IS global preferences dropping database rows where the default for that wiki is the same?

Change 755813 merged by jenkins-bot:

[mediawiki/skins/Vector@master] End migration mode

https://gerrit.wikimedia.org/r/755813

Change 769903 abandoned by Func:

[mediawiki/skins/Vector@master] Hook: Don't set user option when handling the GetOptions hook

Reason:

https://gerrit.wikimedia.org/r/769903

Hi CommTech
How do we decide default values for global preferences?

On English Wikipedia the default skin is Vector, but on French Wikipedia the default skin is Vector 2022. I believe GlobalPreferences is dropping rows which match the default leading to some inconsistencies across wikis.

IS global preferences dropping database rows where the default for that wiki is the same?
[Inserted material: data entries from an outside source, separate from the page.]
DFT results

According to PET-OMat-S (machine-learned potential), Co7Ga [Fm-3m] has an atomic volume of 11 Å3/atom.
At the DFT-LDA level, tetragonal Cu2Mg3Pt [#123] shows a DOS within ~0.2 eV of EF of 0.316 states/eV per atom.
According to r2SCAN+rVV10, tetragonal CoRuSc4 [#97] has a ΔHf of -0.3 eV/atom.
At the PET-OMat-S (machine-learned potential) level, Mg3VO4 [P2/c] (-3.6% biaxial strain in the (100) plane, other dimensions held) shows a minimum optical phonon frequency ω_min at the Γ point (imaginary modes negative) of 247.9 cm-1.
According to r²SCAN, rhombohedral Lu2O6TiZn [#148] has a static dielectric constant of 33.
According to PET-OMat-S (machine-learned potential), cubic CsHgRbTe [#216] has a longitudinal wave speed cL in a polycrystal of 1.984 km s⁻¹, a shear sound speed (polycrystalline) of 1.156 km s⁻¹ and a Debye temperature (elastic) of 107.5 K.
According to PBEsol+DMFT, monoclinic Br2F2K2Ni [#12] has a calculated VBM–CBM gap of 5.0 eV.
At the r²SCAN level, Cu3GeN [Pm-3m] shows a DOS within ~0.2 eV of EF of 0.441 states/eV per atom.
At the HSE06+D3(BJ) level, trigonal H2SSeSr [#156] shows a calculated VBM–CBM gap of 4.0 eV.
According to PET-OMAD-S (machine-learned potential), quartz-type germanium(IV) oxide (under biaxial strain of +1.5% in the (0001) plane) has an E_strain of 1.227 meV per atom and a mean biaxial stress (tension positive) of 0.948 GPa.
At the r²SCAN level, Ag4C2S5O [P1] shows a ΔHf of -0.1 eV/atom.
According to HSE06+D3, monoclinic PS [#15] (at 1 GPa) has a lattice parameter a of 9.669 Å, a lattice constant b of 8.778 Å, a c lattice constant of 8.693 Å, a calculated density of 2.336 g/cm^3, an avg. NN distance rNN of 2.093 Å and a shortest P–X distance (X in the first shell) of 2.090 Å. When PS (α, C2/c) at ambient pressure is measured, the density is 2.22 g/cm³ (290 K, monoclinic). When PS (C2/c) is measured, a = 9.771, b = 9.047, c = 8.746 Å (X-ray diffraction, on the paper's own axes).
At the r²SCAN level, tetragonal Cu4MgP2 [#136] (under biaxial strain of -2.4% in the (001) plane) shows a lattice parameter a of 6.947 Å, a c lattice constant of 3.831 Å, a calculated density of 6.116 g/cm^3, an avg. NN distance rNN of 2.320 Å, a shortest Mg–X distance (X in the first shell) of 2.651 Å and a distance from magnesium to the furthest atom in its first coordination sphere of 3.146 Å.
According to r²SCAN, orthorhombic AsGaInSb [#25] (under uniaxial strain of -4.5% in the [100] direction) has an E_strain of 15.48 meV per atom and a uniaxial stress (tension positive) of -3.756 GPa.
According to GGA-PBEsol, Cs2SeSO5 [P1] has an atomic volume of 24 Å3/atom.
According to GGA-PBEsol, Al3InS4Se2 [Cm] has a static dielectric constant of 8.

Acknowledging this question. I haven't had a chance to investigate, but I'll note GlobalPreferences has undergone significant changes over the past few months. Pinging @Func as they did the bulk of the work. It sounds like another bug, not too dissimilar from the bugs we have been attempting to fix. Perhaps this is what https://gerrit.wikimedia.org/r/753952/ is for?

I can't reproduce this, what option in the form is on after your submission?

IS global preferences dropping database rows where the default for that wiki is the same?

No, it wouldn't. And I believe many preferences have different default values across wikis, but no similar reports till now.

I think we need more information about T285216, which mentioned sometimes it failed to find a global ID for the user, which means it failed to load global preferences to override local ones or sites' defaults.

This looks like it's working again for me. @NguoiDungKhongDinhDanh are you still seeing this issue?

I ran into this bug today. I went to Global Preferences and tried to set Vector Legacy as my global default skin. Initially, the skins were ordered as follows:

[√] Vector (2022) (default | Preview | Custom CSS | Custom JavaScript)
Vector legacy (2010) (Preview | Custom CSS | Custom JavaScript)
MinervaNeue (Preview | Custom CSS | Custom JavaScript)
MonoBook (Preview | Custom CSS | Custom JavaScript)
Timeless (Preview | Custom CSS | Custom JavaScript)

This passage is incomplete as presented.